As a solution to this, you could try replacing your unique tool with a summarize tool. This will put the data in the fewest number of groups regardless of AMP processing chunks.
I have already used summarize tool before unique tool to reduce size of data. but this is not working.
is there any other solution to eliminate duplicate lines from workflow or I have to switch the workflow back to original engine which is taking very long time to complete the workflow as compared with AMP engine.
thanks for you help!
Hi @MukulA
@clmc9601 is correct in that the AMP engine can cause different results with the unique tool. See the help page for details.
To get around this, try the following
It's based on using the Sample tool, which is supposed to be completely Amp compatible. The top branch take only the first record in every unique value and the bottom branch skips the first one, returning only the remaining duplicate records.
This method works on a large dataset(10M rows) that I created. but it runs approximately 50% as fast. Please try it out on yours and post the results here.
Dan
Thanks @danilang for your reply.
I have tried your solution of using sort & sample tool to eliminate duplicate rows and enabled AMP engine but this is again not giving correct result. it is providing same result just like unique tool in AMP engine.
do you have any other solution please..
Hello @MukulA
First, thank you for using the new AMP Engine.
I encourage you to continue to report any use case issues that you find with running workflows with AMP Engine enabled. We worked hard to identify differences from the original Engine as well as provide guidance on how to better optimize workflows to run with AMP.
Have you tried adding a Sort before your Unique tool so that the data is sorted in order by the values you are trying to de-dupe?
There are differences with AMP in the ordering of data out of certain tools. This as well as the packeting of data that was previously mentioned could be causing what you are seeing with large data sets.
Here is some information related to the new AMP Engine:
https://help.alteryx.com/current/designer/alteryx-amp-engine
https://help.alteryx.com/current/designer/Alteryx-Engine-and-AMP-Main-Differences
https://help.alteryx.com/current/designer/AMP-Memory-Use
https://help.alteryx.com/current/designer/tool-use-amp
https://community.alteryx.com/t5/Engine-Works/AMPlify-your-Workflows/ba-p/617590
AlterEverything Podcast: https://community.alteryx.com/t5/Alter-Everything-Podcast/66-The-Alteryx-AMP-Engine-Explained/ba-p/5...
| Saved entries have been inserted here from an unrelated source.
Computed values

| Crystal | Symmetry | Case | Method | Remark | Substitution energy [eV] |
|---|---|---|---|---|---|
| Ta5As2P3 | P-6m2 | Al(As), sublattice concentration 1/6 | rev-vdW-DF2 | doubtful: it includes the strain energy of another functional's geometry | 2.44 |
| Chevrel-phase Mo3S4 | - | I(S) (4-fold site), sublattice concentration 1/16 | DFT-r2SCAN | - | 0.95 |
| Ti2SiMoC4 | P3m1 | Pb(Si) (site 1 of 2), sublattice concentration 1/6 | DFT-HSE06 | - | 2.31 |
| NaLiH2S2 | C2 | I(S), sublattice concentration 1/8 | DFT-PBEsol | doubtful | 1.77 |
| Mg2AgAlTe4 | I-42m | Ti substituting for Al, 1 in 5 | r²SCAN+rVV10 | - | 0.27 |
| YScSe2 | R-3m | Te(Se), sublattice concentration 1/14 | OFR2 | doubtful: it includes the strain energy of another functional's geometry | 1.10 |
| HfZrSn | P31m | Ti(Hf), sublattice concentration 1/9 | PET-OMat-S (machine-learned potential) | - | -0.08 |
| Nb2C | Pnma | Sc(Nb) (site 2 of 2), sublattice concentration 1/16 | MACE-MPA-0 (machine-learned potential) | - | 0.20 |
| AuCu | P-3m1 | Ag(Cu), sublattice concentration 1/18 | DFT-r2SCAN | - | -0.11 |
| CdZn6O7 | Imm2 | Al(Zn) (site 3 of 3), sublattice concentration 1/12 | DFT-r2SCAN | - | -3.25 |
| Nb4InGaB2 | P-6m2 | Ge(In), sublattice concentration 1/4 | vdW-DF3-opt1 | doubtful: it includes the strain energy of another functional's geometry | -0.31 |
| 2H-NbS2 | - | C(S), sublattice concentration 1/16 | SevenNet-l3i5 (machine-learned potential) | doubtful: it includes the strain energy of another functional's geometry | 3.70 |
| FeF3 | I41/amd | Mn(Fe), sublattice concentration 1/8 | DFT-PBEsol | - | -1.01 |
| BaAuSn | P63/mmc | Pb substituting for Sn, 1 in 8 | DFT-r2SCAN | - | 0.29 |
| Sc4BBi2 | I4/mmm | Sn substituting for Bi, 1 in 10 | DFT-PBEsol | - | -0.09 |
| SrTa4O11 | P6322 | Zr(Ta) (site 2 of 2), sublattice concentration 1/8 | mBEEF | doubtful: it includes the strain energy of another functional's geometry | 0.57 |
| rhombohedral BaTiO3 | R3m | Mo(Ti), sublattice concentration 1/7 | LAK | doubtful: it includes the strain energy of another functional's geometry | 4.36 |
| VMo2TaS8 | Pmm2 | Nb substituting for Mo (site 2 of 2), 1 in 4 | DFT (LDA) | doubtful: it includes the strain energy of another functional's geometry | -0.33 |
| Sc4Ag2CuAl | R-3m | Au(Ag), sublattice concentration 1/8 | DFT-HSE06 | - | -1.22 |
| hexagonal YInO3 | P63cm | Lu(Y) (site 2 of 2), sublattice concentration 1/6 | MACE-MPA-0 (machine-learned potential) | - | -0.17 |
| In5GaPSb5 | Cm | Mg(In) (site 1 of 5), sublattice concentration 1/15 | DFT (LDA) | doubtful: it includes the strain energy of another functional's geometry | -0.03 |
| YScInAl | P4mm | Hg(In), sublattice concentration 1/8 | DFT-r2SCAN | - | 0.00 |
| TaMoSiC3 | P3m1 | B substituting for C (next to 3 Mo and 1 Ta), 1 in 12 | DFT-PBEsol | - | 0.54 |
| TaWS4 | Pmmn | vanadium-on-tantalum substitution, sublattice concentration 1/4 | TM | doubtful: it includes the strain energy of another functional's geometry | 0.58 |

transition-state theory on r²SCAN+rVV10 run on amorphous SiO2 with 4.1 OH per nm², reaction [C2H3O2]* + Ru(dmpd)2 → dmpd* + [C2H3O2]Ru(dmpd) (Ru(dmpd)2 = bis(2,4-dimethylpentadienyl)ruthenium) at a full inhibitor layer of acetic acid (bound by AcOH + OH* → C2H3O2* + H2O; 3.4 per nm²), 1.45 nm² cell, gas at 10 Pa (remark: not checked against measurements; a higher saddle may lie on the way; from a constrained structure, not a true saddle; one patch of a glass that a learned potential made; the slab has a lower form; with estimated vibrations) finished: log10(A / s⁻¹) for the reaction from the adsorbed state at 250 °C = 13.5, log10 of the forward rate constant from the adsorbed state (s⁻¹) at 250 °C = -20.7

Computed values

alpha-PbO (space group P4/nmm), sheet, 1 layer | DFT (LDA) | conduction band minimum below the vacuum level 2.33 eV
ordered In₀.₅Ga₀.₅AlSe₃ (space group R3), Inᵢ[0], 30 atoms per supercell, pure elements as reference | MACE-MPA-0 (machine-learned potential) | defect formation enthalpy ΔHf 0.17 eV
platinum dialuminide (PtAl₂) (space group I4/mmm), Pd(Pt), (001)-oriented, in-plane biaxial strain of +1%, 1 of 8 sites doped | DFT-PBE (remark: doubtful: it includes the strain energy of another functional's geometry) | energy of substitution 0.94 eV
manganese selenide (MnSe) (space group R3̄m) | WC | highest spin moment of any atom 4.179 μ_B
ordered BaZr₀.₅Ti₀.₅O₃ (space group P4mm), V(O)[0] (next to 1 Ti), 30-site supercell | DFT-PBEsol | mean radial shift ⟨Δr⟩ of the defect's first neighbours (negative if inward) 0.404 Å | greatest distance moved by any host atom 0.404 Å
CoNi₄Si₁₀ (space group Immm), Co(Ni)[0] (site 2 of 2), 30 atoms per supercell, pure elements as reference | DFT-PBEsol | defect formation enthalpy ΔHf -0.74 eV
BaOS₂Ti (space group P4/mmm) | DFT-HSE06 | theoretical energy gap 1.04 eV
Ga2SeS (space group P3m1), sheet, 3 layers | PBE+D3(BJ) (remark: doubtful) | conduction band minimum below the vacuum level 3.75 eV
ordered Hf₀.₅Ti₀.₅N (space group C2/m), (010) slab, 7.7 Å thick | DFT (LDA) | density of states within about 0.2 eV of the Fermi energy 0.553 states/eV per atom
CIn₂O (space group P6̄m2), (112̄0) slab, 5.8 Å thick | DFT (LDA) | workfunction 5.00 eV
CdI2-type magnesium bromide, ultrathin sheet, 4-layer-thick film | PBE+D3(BJ) | theoretical lowest direct band-gap energy E_dir 4.588 eV [experimental value: bulk MgBr2 (P-3m1): band gap 8.2 eV]
brookite titanium dioxide (space group Pbca), (010) slab, 9.2 Å thick | DFT-HSE06 | conduction band minimum below the vacuum level 4.80 eV [experimental value: TiO2 (phase not stated): electron affinity 4 eV]
TaNbC2 (space group R-3m), W substituting for Nb, 1 in 7 | optB88-vdW | density of states within about 0.4 eV of the Fermi energy 0.349 states/eV per atom
fergusonite yttrium niobate (space group C2/c), V(Y)[0], 24 atoms per supercell, pure elements as reference | r2SCAN+rVV10 | defect formation enthalpy ΔHf 16.05 eV
Mo₂W (space group Fmmm), (010) slab, 4.5 Å thick | DFT-PBE | workfunction 4.46 eV
Hg₂K (space group Imma), (110) slab, 10.8 Å thick | DFT-r2SCAN | workfunction 2.67 eV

Task: estimate the the study of adsorption in HSE06+D4 (starting from r²SCAN+rVV10's structures) result for the (11-20) surface of Al2SbP (R3m).
Answer: adsorption energy of O by HSE06+D4 -0.14 eV

Task: estimate the DFT-r2SCAN result for an antiperovskite Sr₃SnO(1 0 0) slab.
Answer: surface energy 0.86 J/m²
Q: What does DFT (r2SCAN) give for CuAl$_6$Ge$_2$ (space group P$\bar{6}$2m)?
A: The theoretical E$_{gap}$ is 0.0 eV.

Task: estimate the DFT (r2SCAN) result for KTlPb2Cl6 (space group R3).
Answer: formation energy per atom -1.5 eV per atom

Q: What does DFT (LDA) give for V$_3$B$_4$ (space group Immm) (using the Mo$_3$B$_4$ cell parameters)?
A: The theoretical E$_{gap}$ is 0.0 eV.

Task: estimate the DFT (LDA) result for ε-Ti2N (space group P42/mnm) (remark: without LO-TO splitting).
Answer: ω$_{max}$(Γ) 675 cm-1

Q: What does PET-MAD-S 1.6+D3(BJ) (machine-learned potential) give for ZnSb$_2$Se (space group R3m)?
A: The average volume per atom is 28 Å3/atom.

Task: estimate the OFR2 result for Sr$_2$PdAl$_2$Ga (space group P$\bar{6}$m2).
Answer: formation energy per atom -0.5 eV per atom

Task: estimate the RPA@r²SCAN result for YPd (space group Cmcm) (remark: doubtful: it includes the strain energy of another functional's geometry).
Answer: formation energy per atom -0.9 eV per atom
Experimentally, YPd (phase not stated) has a formation enthalpy of -190 kJ/mol (298 K, high temperature calorimetry).

Task: estimate the DFT-PBEsol result for alpha′-CoFe (-2.4% (110) biaxial strain).
Answer: average volume per atom 11 Å3/atom
In experiments on unstrained CoFe (Pm-3m), the volume is 11.66 Å³/atom (diffraction).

Computed values

rev-vdW-DF2//r2SCAN+rVV10 predicts that the reaction O-[C3H9Si]* + MoCl5 → O-MoCl4* + [C3H9Si]Cl at a full inhibitor layer of (dimethylamino)trimethylsilane (bound by SiMe3(NMe2) + H* → SiC3H9* + C2H7N; 3.4 per nm²), less one molecule per cell, on a-TiO2 with a surface OH coverage of 4.1 per nm² (1.46 nm² supercell) (remark: not checked against measurements; one patch of a glass that a learned potential made; the separated products may be too high) has a reaction energy including product desorption, relative to the separated reactants of -1.04 eV.
rev-vdW-DF2//r2SCAN+rVV10 predicts that the reaction H* → H(g) (desorption of a radical) at a surface Ga atom at the trench's edge on β2 phase of the otherwise clean GaAs(001)-(2×4) surface (nothing adsorbed on one neighboring As, simulation cell of 2.55 nm²) (remark: not checked against measurements) has an E_desorption of 1.81 eV.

Simulation summary

* TaTiSb in P4/nmm, no. 129: r2SCAN electronic DOS in a window of about ±0.2 eV centered on the Fermi energy 0.656 states/eV per atom, direction-averaged Drude plasma frequency 4.255 eV, bare in-plane plasma frequency ω<sub>p</sub>,ab 4.811 eV, intraband plasma energy for polarisation parallel to the c axis 2.830 eV, ρ<sub>0λ</sub> averaged over transport directions 12.61 10⁻¹⁶ Ω m², in-plane ρ<sub>0</sub> × λ (⊥ c) 9.947 10⁻¹⁶ Ω m²
* ScZrRuCu in F-43m, no. 216, in the ScZrRuIr lattice: mBEEF electronic DOS in a window of about ±0.2 eV centered on the Fermi energy 0.569 states/eV per atom
* Y<sub>2</sub>Ir<sub>2</sub>Cu in Immm, no. 71, uniaxially strained by -3% along [010]: HSE06 electronic DOS in a window of about ±0.2 eV centered on the Fermi energy 0.458 states/eV per atom, energy relative to the unstrained structure 6.189 meV/atom, uniaxial stress σ (positive in tension) -3.235 GPa
* ReFeNi in P3m1, no. 156: r2SCAN (remark: not the ground state) electronic DOS in a window of about ±0.2 eV centered on the Fermi energy 0.911 states/eV per atom, average band velocity magnitude at E<sub>F</sub> 3.568 10⁵ m/s, spin polarization near the Fermi level -27.80 %, largest local magnetic moment (spin contribution) 3.021 μ_B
First-principles data

Q: What does optPBE-vdW give for neutral Rh_Ir in Ir1 Rh3 (space group Pmmm) (iridium-rich, 32 atoms/cell) (remark: doubtful: it includes the strain energy of another functional's geometry)?
A: The ΔEf is 0.01 eV.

Thanks @TonyaS for your reply!
I have already tried multiple options as mentioned below but none of them are working using AMP engine:-
1. Sort Tool before Unique
2. Sort toll and Sample tool (Take only 1 row option and group by all columns in by database)
refer workflow screenshot for your reference.
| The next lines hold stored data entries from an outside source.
DFT results

## tetragonal Ag₂HgI₄
HSE06+D3 results
average volume per atom: 34.9 Å^3/atom
experiment: volume 36.01 Å³/atom (diffraction)

## NaY2C [P63/mmc]
DFT (r2SCAN) results
average volume per atom: 26.6 Å^3/atom

## orthorhombic La-Ru-Sn compound LaRuSn [Pnma]
DFT (r2SCAN) results
average volume per atom: 24.0 Å^3/atom

## P2O2F4 [Cm]
r2SCAN+D4 results
average volume per atom: 15.2 Å^3/atom

## cubic rubidium manganese iron fluoride (RbMnFeF₆) [F4̄3m]
r2SCAN+U results
average volume per atom: 14.9 Å^3/atom

## Hf2Re3Fe [P63/mmc]
DFT (r2SCAN) results
average volume per atom: 16.5 Å^3/atom

## hexagonal tungsten oxide (WO₃) [P6̄2m]
r2SCAN+rVV10 results
average volume per atom: 15.0 Å^3/atom
experiment: WO3 (P21/c): volume 13.22 Å³/atom (diffraction)

## RbBi2F7 [Cm]
r2SCAN+rVV10 results
average volume per atom: 17.4 Å^3/atom

## hexagonal yttrium iron boride (YFe₄B) [P6/mmm]
DFT (r2SCAN) results
average volume per atom: 13.1 Å^3/atom

## hexagonal beryllium tungsten nitride (BeWN₂) [P6₃mc]
r2SCANh results
average volume per atom: 8.8 Å^3/atom

## FeOCl [P4/nmm]
r2SCAN+U+rVV10 results
average volume per atom: 19.2 Å^3/atom
experiment: FeOCl (Pmmn): volume 16.47 Å³/atom (diffraction)

## Rb4Au2Te [I4/mmm]
DFT (r2SCAN) results
average volume per atom: 42.1 Å^3/atom

## rhombohedral sodium vanadium fluoride (NaVF₆) [R3̄]
r2SCAN+U results
average volume per atom: 14.2 Å^3/atom

## hexagonal chromium nickel arsenide (CrNiAs) [P6̄2m]
r2SCAN+rVV10 results
average volume per atom: 13.3 Å^3/atom
experiment: volume 13.09 Å³/atom (diffraction)

## cubic Y-Co-Sn compound YCo₂Sn [Fm3̄m]
DFT (r2SCAN) results
average volume per atom: 17.0 Å^3/atom

## rhombohedral ordered CuSe₀.₅S₁.₅ [R3̄]
DFT (PBE) results
average volume per atom: 17.3 Å^3/atom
Calculated properties

crystal  space group  theory  remark  formation energy [eV per atom]
In2PtSc  I4/mmm  r²SCAN+SOC  doubtful: it includes the strain energy of another functional's geometry  -0.7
Simulation summary

When Ni-doped Σ11 (113)[1-10] symmetric tilt grain boundary in fcc Cu (area per solute atom of 0.85 nm²) is calculated with DFT (r2SCAN) (remark: not checked against measurements), the free-surface segregation energy from a substitutional site in bulk Cu (negative if bound) (solute at its most stable site on either fracture surface) is -0.01 eV.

DFT results

formula; space group; system; method; result; measured
Zn4HfSiO8; I-4; neutral Hf interstitial, 28-atom cell; PBEsol; maximum host-atom displacement Δr_max 1.850 Å; -
MgZnO2; Pmc21; (010) surface, 22.4 Å film; r2SCAN; CBM depth below vacuum 3.0 eV; -
WMoSe2Te2; Cm; -; HSE06@PBE; calculated band-gap energy 1.2 eV; -
MgZn2O3; Cmc21; (010) surface, 17.0 Å film; PBE; calculated direct gap E_g,dir 1.615 eV; MgZn2O3 (alloy, P63mc): band gap 3.99 eV (film, optical transmission)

let me know in case you need any further details
Hi@TonyaS
I wanted to revamp this because AMP engine comes by default in new Alteryx versions.
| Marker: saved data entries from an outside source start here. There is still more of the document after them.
{"compound": "anatase TiO₂ (100) surface", "observed": "TiO2 (anatase, I41/amd): mean surface energy 0.7 J/m²", "method": "r2SCAN", "E_surf [J m⁻²]": 0.77}
{"compound": "La₃RuN₅", "space_group": "P4/ncc, #130", "method": "r²SCAN+rVV10", "min ω_opt(Γ) [cm^-1]": 54, "ω_max(Γ) without LO-TO splitting [cm^-1]": 826}
{"compound": "PtGeS", "space_group": "Pca21", "method": "DD-r²SCANH with spin-orbit coupling", "calculated band gap [eV]": 1.31}
{"compound": "Zn₂VN₃", "space_group": "Imm2, #44", "method": "r2SCAN", "atomic volume [Å³/atom]": 11.4}
{"compound": "KNa₅(PO₄)₂", "space_group": "P2₁, #4", "method": "r2SCAN", "calculated band gap [eV]": 4.65}
{"compound": "Zn₂In₂RhVO₉", "space_group": "C222₁, #20", "method": "HSE06", "E_form [eV atom⁻¹]": -1.66}
{"compound": "BiOF", "space_group": "Pbcm, #57", "observed": "BiOF (P4/nmm): band gap 3.4 eV, band gap 3.6 eV (direct)", "method": "HSE06", "calculated minimum direct energy gap [eV]": 4.40, "calculated E_g^SOC [eV]": 3.93}
{"compound": "NaZrSb", "space_group": "P4/nmm, #129", "method": "r2SCAN", "magnetic moment [μB/atom]": 0.00}
{"compound": "Heusler Cu₂HfAl (100) surface", "space_group": "Fm3̄m, #225", "method": "PBEsol", "E_surf [J m⁻²]": 2.16}
{"compound": "Ga₂Al₄O₉", "space_group": "P6₃cm, #185", "method": "r2SCAN", "bulk modulus [GPa]": 190}
{"compound": "TeO₃", "space_group": "R3̄c, #167", "system": "temperature: 300", "method": "Boltzmann equation in PET-MAD, on a structure that the potential relaxed and DFT didn't", "orientationally averaged κ_ph at T = 300 K from the BTE with MLIP force constants [W/(m K)]": 59.70, "phonon thermal conductivity in the direction of highest conductivity at 300 K from Boltzmann transport calculations with an ML potential [W/(m K)]": 77.71, "smallest principal value of the MLIP-based BTE lattice thermal conductivity tensor at 300 K [W/(m K)]": 50.69, "κ_ph anisotropy ratio (max/min, 300 K, MLFF + BTE)": 1.53, "average lattice thermal conductivity without isotope scattering at 300 K from the Boltzmann transport equation with a machine-learned interatomic potential [W/(m K)]": 62.11, "mean relative phonon linewidth at 300 K (BTE, machine-learning potential) [%]": 0.70}
{"compound": "Ge₃As₄", "space_group": "I4̄2m, #121", "method": "HSE06", "calculated band gap [eV]": 0.23}
{"compound": "La2SiO5", "space_group": "P21/c", "method": "r2SCAN", "magnetic moment [μB/atom]": 0.00}
{"compound": "Ag₃Au₃Ta₂Te₈", "space_group": "R3m, #160", "system": "temperature: 300", "method": "derived from AMSET without the carriers' screening of phonons (r²SCAN's bands fitted to HSE06's, with spin-orbit coupling), and from the phonons' Boltzmann equation (r²SCAN+rVV10)", "peak p-type ZT at 300 K with the calculated lattice thermal conductivity": 0.23}
{"compound": "K₃Ni₂SbO₆", "space_group": "C2/m, #12", "method": "r²SCAN+U", "crystallographic density D_x [g/cm3]": 4.89, "energy relative to competing phases [meV atom⁻¹]": 8}
{"compound": "Rb9In4As7", "space_group": "P-1", "method": "HSE06", "calculated minimum direct energy gap [eV]": 0.99}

formula, symmetry, theory, remark, E_form [eV/atom]
Zn2As2O7, C2/m, MACE-MPA-0+D3(BJ) (machine-learned potential), -, -1.47
trigonal Zr2SSe2Te, "P3m1, #156", r2SCAN, doubtful: it includes the strain energy of another functional's geometry, -1.34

| formula | case | method | remark | lg(r_net / s⁻¹) per site, competing pathways excluded, T = 250 °C | lg(r_net / s⁻¹) per site, competing pathways excluded, T = 400 °C | lg(r_net / s⁻¹) per site, competing pathways excluded, T = 550 °C |
|---|---|---|---|---|---|---|
| amorphous SiO2 with 4.1 OH per nm² | reaction O-H* + MoCl5 → O-MoCl4* + HCl at a full inhibitor layer of trimethoxy(propyl)silane (bound by Si(nPr)(OMe)3 + H* → SiC5H13O2* + CH4O; 2.8 per nm²), less one molecule per cell,, 1.45 nm² cell, gas at 10 Pa | transition-state theory on r²SCAN+rVV10 | not checked against measurements; one patch of a glass that a learned potential made; the slab has a lower form; with estimated vibrations | 0.1 | -0.1 | -0.3 |
| OH- and NH-terminated β-Si3N4(0001) (6.0 OH/nm², 6.0 NH/nm²) | reaction O-H* + MoO2Cl2 → O-MoO2Cl* + HCl at a full inhibitor layer of (dimethylamino)trimethylsilane (bound by SiMe3(NMe2) + H* → SiC3H9* + C2H7N; 2.0 per nm²), 1.50 nm² cell, gas at 10 Pa | transition-state theory on rev-vdW-DF2//r²SCAN+rVV10 | not checked against measurements; from a constrained structure, not a true saddle; the slab has a lower form; with estimated vibrations | -10.0 | -7.9 | -6.4 |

Calculations on PbCdSSe in Cm with LDA (remark: doubtful: it includes the strain energy of another functional's geometry) yield a formation energy of -0.6 eV per atom.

Calculations on Mn2BaSb2 (space group I4/mmm) with GGA-PBE yield an average volume per atom of 27.1 Å³ per atom.
With HSE, we obtain for AlGaCs2H4 (space group Pmma) a computed minimum direct band gap of 1.30 eV.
When the initial uptake of bis(tert-butylimido)bis(dimethylamido)molybdenum with no inhibitor on bare Cu(111) versus amorphous SiO2 with 4.1 OH per nm² (precursor at 10 Pa) is calculated with transition-state theory on rev-vdW-DF2//r2SCAN+rVV10 (no better than guessing on published processes) (remark: this method missed its lab check on sticking probabilities; first steps on ideal surfaces, not a film's selectivity; one patch of a glass that a learned potential made; the slab has a lower form; this approach missed its lab check on selectivity; uptake on SiO2 may be too high), the log10 of the ratio of the uptake rate on Cu(111) to that on SiO<sub>2</sub> at 150 °C is -4.0.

First-principles data

HfSn₂Se₆ (space group C2/m, no. 12), two-dimensional (2D) nanosheet, 1 ML by PBE+D3(BJ) → mean distance to the nearest neighbour 2.702 Å, height between the outermost atoms 3.212 Å, lattice constant a 3.796 Å, lattice constant b 19.82 Å
LaYAl₂O₆ (space group R32, no. 155), neutral yttrium on the lanthanum site, 40-atom supercell, referenced to the pure elements by revTPSS (remark: doubtful: it includes the strain energy of another functional's geometry) → defect formation energy -0.1 eV
HfNi₂Sb (space group P6₃/mmc, no. 194), niobium replacing hafnium, 25% Nb-doped by r²SCAN → lattice constant a 4.164 Å, lattice constant c 8.176 Å, mean distance from the doped site to its 14 nearest neighbours 2.884 Å, change in volume per atom -1.057 %
Co₂AlSi₂ (space group P3̄m1, no. 164), (0001) surface plane, film thickness 18.5 Å by PBE → work function 4.9 eV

Here's a small dataset that is able to generate the issue:
Input to the tool:
Output of the tool:
The problem in my case is when empty strings and nulls are not one after the other. It eliminates consecutive empty strings, and consecutive nulls, but when they are one after the other it does not get rid of them and mark as duplicate. Disabling AMP engine fixes the issue.
@Struck
Thank you for the reminder and for including a workflow. I do see the different number of records with AMP even using Engine Compatibility Mode (which should fix any record order differences with AMP). I will work with my colleagues to get a defect created for this issue.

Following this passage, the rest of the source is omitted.